Give back every line of the data below exactly.

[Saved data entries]
[Start of Attachment]
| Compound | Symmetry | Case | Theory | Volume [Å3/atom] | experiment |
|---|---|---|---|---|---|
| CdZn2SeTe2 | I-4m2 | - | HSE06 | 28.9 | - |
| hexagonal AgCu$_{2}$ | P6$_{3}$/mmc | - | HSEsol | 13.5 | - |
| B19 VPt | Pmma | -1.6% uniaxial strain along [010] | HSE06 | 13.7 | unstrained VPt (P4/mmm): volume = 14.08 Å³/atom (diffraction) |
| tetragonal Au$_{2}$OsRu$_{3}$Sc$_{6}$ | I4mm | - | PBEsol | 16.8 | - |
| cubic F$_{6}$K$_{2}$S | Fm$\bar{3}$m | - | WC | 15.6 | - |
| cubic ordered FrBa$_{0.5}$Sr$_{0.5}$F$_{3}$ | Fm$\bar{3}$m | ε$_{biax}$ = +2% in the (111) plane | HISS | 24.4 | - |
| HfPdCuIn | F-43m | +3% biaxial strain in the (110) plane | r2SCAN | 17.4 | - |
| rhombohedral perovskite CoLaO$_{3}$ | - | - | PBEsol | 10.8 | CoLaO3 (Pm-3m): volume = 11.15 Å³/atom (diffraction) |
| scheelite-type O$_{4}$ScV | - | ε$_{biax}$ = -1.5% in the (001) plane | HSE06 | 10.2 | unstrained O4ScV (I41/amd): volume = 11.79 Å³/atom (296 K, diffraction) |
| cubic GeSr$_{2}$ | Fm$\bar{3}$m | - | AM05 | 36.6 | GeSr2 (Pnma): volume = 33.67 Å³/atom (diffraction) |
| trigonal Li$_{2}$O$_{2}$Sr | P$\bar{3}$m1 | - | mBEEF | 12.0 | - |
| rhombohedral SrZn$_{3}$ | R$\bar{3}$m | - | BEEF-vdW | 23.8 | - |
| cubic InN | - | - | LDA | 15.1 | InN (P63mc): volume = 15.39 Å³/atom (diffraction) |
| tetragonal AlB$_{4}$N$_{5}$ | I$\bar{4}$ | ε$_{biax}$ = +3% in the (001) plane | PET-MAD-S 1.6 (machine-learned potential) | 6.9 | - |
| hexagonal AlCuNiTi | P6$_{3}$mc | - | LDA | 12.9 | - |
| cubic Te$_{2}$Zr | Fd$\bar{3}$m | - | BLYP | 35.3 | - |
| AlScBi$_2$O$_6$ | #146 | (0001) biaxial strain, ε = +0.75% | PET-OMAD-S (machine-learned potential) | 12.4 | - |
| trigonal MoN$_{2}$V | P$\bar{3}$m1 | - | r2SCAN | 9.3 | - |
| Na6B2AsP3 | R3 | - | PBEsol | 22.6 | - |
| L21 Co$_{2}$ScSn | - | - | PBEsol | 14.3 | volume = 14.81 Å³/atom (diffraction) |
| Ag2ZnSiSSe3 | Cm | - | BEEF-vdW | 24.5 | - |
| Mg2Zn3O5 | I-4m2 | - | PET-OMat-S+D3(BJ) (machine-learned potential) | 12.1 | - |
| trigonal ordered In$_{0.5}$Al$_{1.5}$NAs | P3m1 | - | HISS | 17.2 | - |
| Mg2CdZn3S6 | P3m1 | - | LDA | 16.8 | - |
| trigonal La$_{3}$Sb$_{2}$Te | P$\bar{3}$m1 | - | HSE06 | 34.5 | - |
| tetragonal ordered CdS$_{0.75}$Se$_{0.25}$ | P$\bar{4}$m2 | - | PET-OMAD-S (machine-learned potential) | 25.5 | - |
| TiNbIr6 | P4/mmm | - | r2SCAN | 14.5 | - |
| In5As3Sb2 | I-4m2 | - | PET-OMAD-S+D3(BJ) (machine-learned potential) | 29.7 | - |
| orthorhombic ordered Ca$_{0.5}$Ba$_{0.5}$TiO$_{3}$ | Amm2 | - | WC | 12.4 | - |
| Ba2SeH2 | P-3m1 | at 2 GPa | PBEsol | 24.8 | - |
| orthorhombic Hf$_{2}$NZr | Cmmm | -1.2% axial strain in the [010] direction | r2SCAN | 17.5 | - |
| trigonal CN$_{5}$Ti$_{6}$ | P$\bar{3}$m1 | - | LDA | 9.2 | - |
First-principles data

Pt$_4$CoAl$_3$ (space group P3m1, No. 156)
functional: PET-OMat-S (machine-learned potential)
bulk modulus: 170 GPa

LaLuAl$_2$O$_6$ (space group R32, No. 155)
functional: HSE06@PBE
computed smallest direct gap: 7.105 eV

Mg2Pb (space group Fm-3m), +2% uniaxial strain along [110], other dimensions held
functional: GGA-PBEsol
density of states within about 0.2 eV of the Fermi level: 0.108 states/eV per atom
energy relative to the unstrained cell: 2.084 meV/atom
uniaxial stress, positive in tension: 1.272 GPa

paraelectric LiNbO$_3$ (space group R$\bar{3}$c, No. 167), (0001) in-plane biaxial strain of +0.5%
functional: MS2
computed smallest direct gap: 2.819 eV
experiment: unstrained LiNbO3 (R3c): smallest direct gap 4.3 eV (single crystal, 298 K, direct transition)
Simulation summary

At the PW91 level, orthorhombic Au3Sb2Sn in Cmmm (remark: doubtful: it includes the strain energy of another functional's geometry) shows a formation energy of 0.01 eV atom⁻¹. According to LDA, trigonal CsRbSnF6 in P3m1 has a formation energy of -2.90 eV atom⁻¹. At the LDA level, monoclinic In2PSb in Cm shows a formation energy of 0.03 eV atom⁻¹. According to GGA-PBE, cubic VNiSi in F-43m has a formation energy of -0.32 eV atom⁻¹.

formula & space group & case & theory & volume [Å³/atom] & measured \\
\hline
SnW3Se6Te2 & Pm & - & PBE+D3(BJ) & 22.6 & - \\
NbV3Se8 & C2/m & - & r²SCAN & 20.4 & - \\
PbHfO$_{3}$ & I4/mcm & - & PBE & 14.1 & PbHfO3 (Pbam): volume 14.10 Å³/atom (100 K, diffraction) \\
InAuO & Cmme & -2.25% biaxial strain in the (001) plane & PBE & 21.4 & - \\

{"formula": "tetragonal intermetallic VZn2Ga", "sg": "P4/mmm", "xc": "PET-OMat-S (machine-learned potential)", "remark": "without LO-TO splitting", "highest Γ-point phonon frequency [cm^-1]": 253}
[End of Attachment]
* **WRITTEN SOLUTION**
| Compound | Symmetry | Case | Theory | Volume [Å3/atom] | experiment |
|---|---|---|---|---|---|
| CdZn2SeTe2 | I-4m2 | - | HSE06 | 28.9 | - |
| hexagonal AgCu$_{2}$ | P6$_{3}$/mmc | - | HSEsol | 13.5 | - |
| B19 VPt | Pmma | -1.6% uniaxial strain along [010] | HSE06 | 13.7 | unstrained VPt (P4/mmm): volume = 14.08 Å³/atom (diffraction) |
| tetragonal Au$_{2}$OsRu$_{3}$Sc$_{6}$ | I4mm | - | PBEsol | 16.8 | - |
| cubic F$_{6}$K$_{2}$S | Fm$\bar{3}$m | - | WC | 15.6 | - |
| cubic ordered FrBa$_{0.5}$Sr$_{0.5}$F$_{3}$ | Fm$\bar{3}$m | ε$_{biax}$ = +2% in the (111) plane | HISS | 24.4 | - |
| HfPdCuIn | F-43m | +3% biaxial strain in the (110) plane | r2SCAN | 17.4 | - |
| rhombohedral perovskite CoLaO$_{3}$ | - | - | PBEsol | 10.8 | CoLaO3 (Pm-3m): volume = 11.15 Å³/atom (diffraction) |
| scheelite-type O$_{4}$ScV | - | ε$_{biax}$ = -1.5% in the (001) plane | HSE06 | 10.2 | unstrained O4ScV (I41/amd): volume = 11.79 Å³/atom (296 K, diffraction) |
| cubic GeSr$_{2}$ | Fm$\bar{3}$m | - | AM05 | 36.6 | GeSr2 (Pnma): volume = 33.67 Å³/atom (diffraction) |
| trigonal Li$_{2}$O$_{2}$Sr | P$\bar{3}$m1 | - | mBEEF | 12.0 | - |
| rhombohedral SrZn$_{3}$ | R$\bar{3}$m | - | BEEF-vdW | 23.8 | - |
| cubic InN | - | - | LDA | 15.1 | InN (P63mc): volume = 15.39 Å³/atom (diffraction) |
| tetragonal AlB$_{4}$N$_{5}$ | I$\bar{4}$ | ε$_{biax}$ = +3% in the (001) plane | PET-MAD-S 1.6 (machine-learned potential) | 6.9 | - |
| hexagonal AlCuNiTi | P6$_{3}$mc | - | LDA | 12.9 | - |
| cubic Te$_{2}$Zr | Fd$\bar{3}$m | - | BLYP | 35.3 | - |
| AlScBi$_2$O$_6$ | #146 | (0001) biaxial strain, ε = +0.75% | PET-OMAD-S (machine-learned potential) | 12.4 | - |
| trigonal MoN$_{2}$V | P$\bar{3}$m1 | - | r2SCAN | 9.3 | - |
| Na6B2AsP3 | R3 | - | PBEsol | 22.6 | - |
| L21 Co$_{2}$ScSn | - | - | PBEsol | 14.3 | volume = 14.81 Å³/atom (diffraction) |
| Ag2ZnSiSSe3 | Cm | - | BEEF-vdW | 24.5 | - |
| Mg2Zn3O5 | I-4m2 | - | PET-OMat-S+D3(BJ) (machine-learned potential) | 12.1 | - |
| trigonal ordered In$_{0.5}$Al$_{1.5}$NAs | P3m1 | - | HISS | 17.2 | - |
| Mg2CdZn3S6 | P3m1 | - | LDA | 16.8 | - |
| trigonal La$_{3}$Sb$_{2}$Te | P$\bar{3}$m1 | - | HSE06 | 34.5 | - |
| tetragonal ordered CdS$_{0.75}$Se$_{0.25}$ | P$\bar{4}$m2 | - | PET-OMAD-S (machine-learned potential) | 25.5 | - |
| TiNbIr6 | P4/mmm | - | r2SCAN | 14.5 | - |
| In5As3Sb2 | I-4m2 | - | PET-OMAD-S+D3(BJ) (machine-learned potential) | 29.7 | - |
| orthorhombic ordered Ca$_{0.5}$Ba$_{0.5}$TiO$_{3}$ | Amm2 | - | WC | 12.4 | - |
| Ba2SeH2 | P-3m1 | at 2 GPa | PBEsol | 24.8 | - |
| orthorhombic Hf$_{2}$NZr | Cmmm | -1.2% axial strain in the [010] direction | r2SCAN | 17.5 | - |
| trigonal CN$_{5}$Ti$_{6}$ | P$\bar{3}$m1 | - | LDA | 9.2 | - |
First-principles data

Pt$_4$CoAl$_3$ (space group P3m1, No. 156)
functional: PET-OMat-S (machine-learned potential)
bulk modulus: 170 GPa

LaLuAl$_2$O$_6$ (space group R32, No. 155)
functional: HSE06@PBE
computed smallest direct gap: 7.105 eV

Mg2Pb (space group Fm-3m), +2% uniaxial strain along [110], other dimensions held
functional: GGA-PBEsol
density of states within about 0.2 eV of the Fermi level: 0.108 states/eV per atom
energy relative to the unstrained cell: 2.084 meV/atom
uniaxial stress, positive in tension: 1.272 GPa

paraelectric LiNbO$_3$ (space group R$\bar{3}$c, No. 167), (0001) in-plane biaxial strain of +0.5%
functional: MS2
computed smallest direct gap: 2.819 eV
experiment: unstrained LiNbO3 (R3c): smallest direct gap 4.3 eV (single crystal, 298 K, direct transition)
Simulation summary

At the PW91 level, orthorhombic Au3Sb2Sn in Cmmm (remark: doubtful: it includes the strain energy of another functional's geometry) shows a formation energy of 0.01 eV atom⁻¹. According to LDA, trigonal CsRbSnF6 in P3m1 has a formation energy of -2.90 eV atom⁻¹. At the LDA level, monoclinic In2PSb in Cm shows a formation energy of 0.03 eV atom⁻¹. According to GGA-PBE, cubic VNiSi in F-43m has a formation energy of -0.32 eV atom⁻¹.

formula & space group & case & theory & volume [Å³/atom] & measured \\
\hline
SnW3Se6Te2 & Pm & - & PBE+D3(BJ) & 22.6 & - \\
NbV3Se8 & C2/m & - & r²SCAN & 20.4 & - \\
PbHfO$_{3}$ & I4/mcm & - & PBE & 14.1 & PbHfO3 (Pbam): volume 14.10 Å³/atom (100 K, diffraction) \\
InAuO & Cmme & -2.25% biaxial strain in the (001) plane & PBE & 21.4 & - \\

{"formula": "tetragonal intermetallic VZn2Ga", "sg": "P4/mmm", "xc": "PET-OMat-S (machine-learned potential)", "remark": "without LO-TO splitting", "highest Γ-point phonon frequency [cm^-1]": 253}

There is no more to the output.